Donald Trump is projected to sweep all five states voting today.

ByABC News
April 26, 2016, 10:27 PM

— -- Donald Trump may not be sick of winning just yet. But despite a newfound partnership, his rivals are getting sick enough of losing right about now.

Trump consolidated his hold on the Republican nomination with a clean sweep of the five Northeast states voting on Tuesday, where he outperformed polling and expectations. His path to a majority of delegates, while still uncertain and dependent on the next states up, has never been more clear of obstacles.

Prominent among the obstacles that are falling away are his rivals. If this is what collusion looks like, Trump will take another helping.

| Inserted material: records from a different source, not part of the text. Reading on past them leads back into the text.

Estimated by a model fitted to DFT

## NaCl-type InTe(111)/hexagonal Ti2AlC(0001)
surrogate r2SCAN+rVV10 results
ideal work of separation: 2.74 J/m2

## hexagonal YB2(10-11)/cubic PdCu3(100)
surrogate r2SCAN+rVV10 results
ideal work of separation: 3.06 J/m2

## Cmc21 HfGeTe4(010) on Pm-3m TlBr(110)
surrogate r2SCAN+rVV10 results
ideal work of separation: 0.25 J/m2

## rhombohedral LiCoO2(0001)/orthorhombic RuGa2(001)
surrogate r2SCAN+rVV10 results
ideal work of separation: 1.15 J/m2

## antifluorite-structured Li2O(111) with a Bi(0001) overlayer
surrogate r2SCAN+rVV10 results
remark: this method failed a lab check: a work of adhesion's change between two substrates
ideal work of separation: 0.27 J/m2

## C2/c Cu6Sn5(001) on Pnnm CuSe2(010)
surrogate r2SCAN+rVV10 results
ideal work of separation: 1.17 J/m2

## Pnna BiNbO4(010) on R-3m RbNdS2(10-14)
surrogate r2SCAN+rVV10 results
ideal work of separation: 0.51 J/m2

## cubic V3Si(111)/hexagonal TaS2(0001)
surrogate r2SCAN+rVV10 results
ideal work of separation: 2.92 J/m2

## H-phase Ti2AlN(0001)/cubic ScPdSb(100)
surrogate r2SCAN+rVV10 results
remark: this method failed a lab check: work of separation
ideal work of separation: 2.84 J/m2

## ilmenite-type CaSnO3(01-12)/orthorhombic Sr2Nb2O7(010)
surrogate r2SCAN+rVV10 results
ideal work of separation: 0.98 J/m2

## cubic YNiBi(100)/trirutile ZnSb2O6(100)
surrogate r2SCAN+rVV10 results
ideal work of separation: 2.46 J/m2

## orthorhombic SrSn(111)/tetragonal BaAu2O4(112)
surrogate r2SCAN+rVV10 results
remark: this method failed a lab check: work of separation
ideal work of separation: 3.37 J/m2

## Pm-3m Sr3SnO(100) on I41md TaAs(001)
surrogate r2SCAN+rVV10 results
ideal work of separation: 2.04 J/m2

## scheelite-structured PbWO4(101) with a La(111) overlayer
surrogate r2SCAN+rVV10 results
remark: this method failed a lab check: a work of adhesion's change between two substrates
ideal work of separation: 1.64 J/m2

## hexagonal Ti(10-11)/antifluorite Na2O(110)
surrogate r2SCAN+rVV10 results
remark: this method failed a lab check: work of separation
ideal work of separation: 2.13 J/m2

## D0a Cu3Al(001)/bct In(101)
surrogate r2SCAN+rVV10 results
ideal work of separation: 1.83 J/m2

## cubic ZrN(100)/orthorhombic SnS(100)
surrogate r2SCAN+rVV10 results
remark: this method failed a lab check: work of separation
ideal work of separation: 0.93 J/m2

## tetragonal TiAlN2(001) [rock salt (100)]/hexagonal BN(0001)
surrogate r2SCAN+rVV10 results
remark: this method failed a lab check: work of separation
ideal work of separation: 0.48 J/m2

## I4/mmm NbPd3(112) on Pna21 BeSiN2(100)
surrogate r2SCAN+rVV10 results
remark: this method failed a lab check: work of separation
ideal work of separation: 3.33 J/m2

## hexagonal CaAgP(10-10)/cubic CuBr(111)A
surrogate r2SCAN+rVV10 results
ideal work of separation: 1.81 J/m2

## P-6m2 TaN(10-10) on R-3m Cs2O(10-14)
surrogate r2SCAN+rVV10 results
remark: this method failed a lab check: work of separation
ideal work of separation: 0.75 J/m2

## tetragonal NbRu(101)/trigonal Ag2BaS2(0001)
surrogate r2SCAN+rVV10 results
remark: this method failed a lab check: work of separation
ideal work of separation: 1.76 J/m2

## orthorhombic perovskite-structured YAlO3(001) with a Cd(0001) overlayer
surrogate r2SCAN+rVV10 results
remark: this method failed a lab check: a work of adhesion's change between two substrates
ideal work of separation: 0.63 J/m2

## hexagonal Nb3Se4(10-10)/tetragonal MnAl(001)
surrogate r2SCAN+rVV10 results
ideal work of separation: 1.79 J/m2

Rough figures, taken from calculations and perturbed at random.

Note on Y migration by the vacancy mechanism in TiO2 (P42/mnm, rutile, on Ti's site, paired with a vacancy of Ti, charge -5) (remark: The guest and the vacancy have formal charges of one sign, so they may repel, and be kept together only by the definition): max. ETS over solute jumps with approximate HSE06 is 1.5 eV.
The approximate r2SCAN max. ETS over solute jumps for diffusion of Pt-site Al via Pt vacancies in Pt is 1.0 eV.
In this work, the max. ETS over solute jumps for diffusion of Ni-site Ge via Ni vacancies in Ni at the approximate r2SCAN level is 0.16 eV.
With exchange and correlation described by approximate HSE06, the max. ETS over solute jumps for diffusion of Si-site Sb via Si vacancies in 3C-SiC (neutral, unpaired electrons: 1) is 4.35 eV.
The value we adopt for the approximate r2SCAN max. ETS over solute jumps of diffusion of Si-site B via Si vacancies in 3C-SiC (neutral, unpaired electrons: 1) is about 6.0 eV.
For the max. ETS over solute jumps of diffusion of Ti-site Sn via Ti vacancies in anatase TiO₂ (-4 charge state) (remark: The r2SCAN search in 96 sites also met a path whose top is at only about 2.1 eV), approximate r2SCAN yields 2.7 eV.
The table lists the approximate r2SCAN max. ETS over solute jumps for diffusion of Zr-site Sr via Zr vacancies in monoclinic ZrO₂ (-6 charge state) (remark: The guest and the vacancy have formal charges of one sign, so they may repel, and be kept together only by the definition) as 1.73 eV.
For diffusion of B-site Si via B vacancies in zinc-blende BN (-2 charge state), the approximate HSE06 max. ETS over solute jumps is about 1.42 eV.
Next is Mg migration by the vacancy mechanism in Ag (Fm-3m, fcc, on Ag's site, paired with a vacancy of Ag), where approximate r2SCAN puts the max. ETS over solute jumps at about 0.39 eV.
Calculated results with some random noise added

[approximate hybrid DFT (HSE06)] HfO2 (Pca2_1), Al substituting for Hf paired with La substituting for Hf (Al_Hf–La_Hf) (remark: the host may rearrange around Al_Hf–La_Hf(0)): E_bind (positive if bound) for Al_Hf× + La_Hf× → (Al_Hf-La_Hf)× = 1.08 eV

Neither Sen. Ted Cruz nor Gov. John Kasich came close to matching Trump’s strength in the five states voting. Cruz’s fade was a particular sting given the dynamics of the race coming into last week’s voting in New York. Kasich’s promise of strength in the Northeast seems like a distant memory.

“The best way to beat the system is to have evenings like this,” Trump said tonight at Trump Tower in Manhattan. “I consider myself the presumptive nominee.”

The awkward alliance announced this week by Cruz and Kasich looks particularly weak in light of these results. All eyes will turn to Indiana, where the stop-Trump forces have marshaled -- though even slowing Trump there may not be enough.

As a snapshot, this looks less like a Republican Party in search of a Trump alternative than a party whose voters have been waiting to embrace him. A candidate whose critics said he couldn’t break 40 percent has posted overwhelming majorities through a swath of the Northeast, despite coming into the states weakened by a string of losses.

The latest voting can be understood as playing to the regional advantages Trump was always going to have. But the flip side is that now, it’s not just his native New York where his numbers are growing, and that he’s outperforming his polling. Hope that his loss in Wisconsin would carry over into other states turned out to be just that.

The results are strengthening Trump’s arguments for falling in line behind him -- and weakening those of his opponents.

In Pennsylvania, Maryland, and Connecticut -- the three biggest states voting today, and the only ones with exit polls -- more than eight in 10 Trump supporters said their votes were mainly “for” Trump, as opposed to against his opponents. Cruz and Kasich demonstrated nowhere near that kind of commitment among their own voters.

In the traditional battleground of Pennsylvania, about two in 10 Republicans said they would never vote for Trump as the nominee. But three in 10 said the same about Kasich -- and slightly more said they would never vote for Cruz.

It sets up a desperate period for the never-Trump movement. A haphazard Kasich-Cruz partnership will need to bear fruit in Indiana, giving Trump’s opponents a scant seven days to mount an effort to block him.

Trump has now won a clear majority of states, to go along with the most votes and the most delegates. His rivals will be desperate to stop him -- but the risks of that rise with every passing Trump win.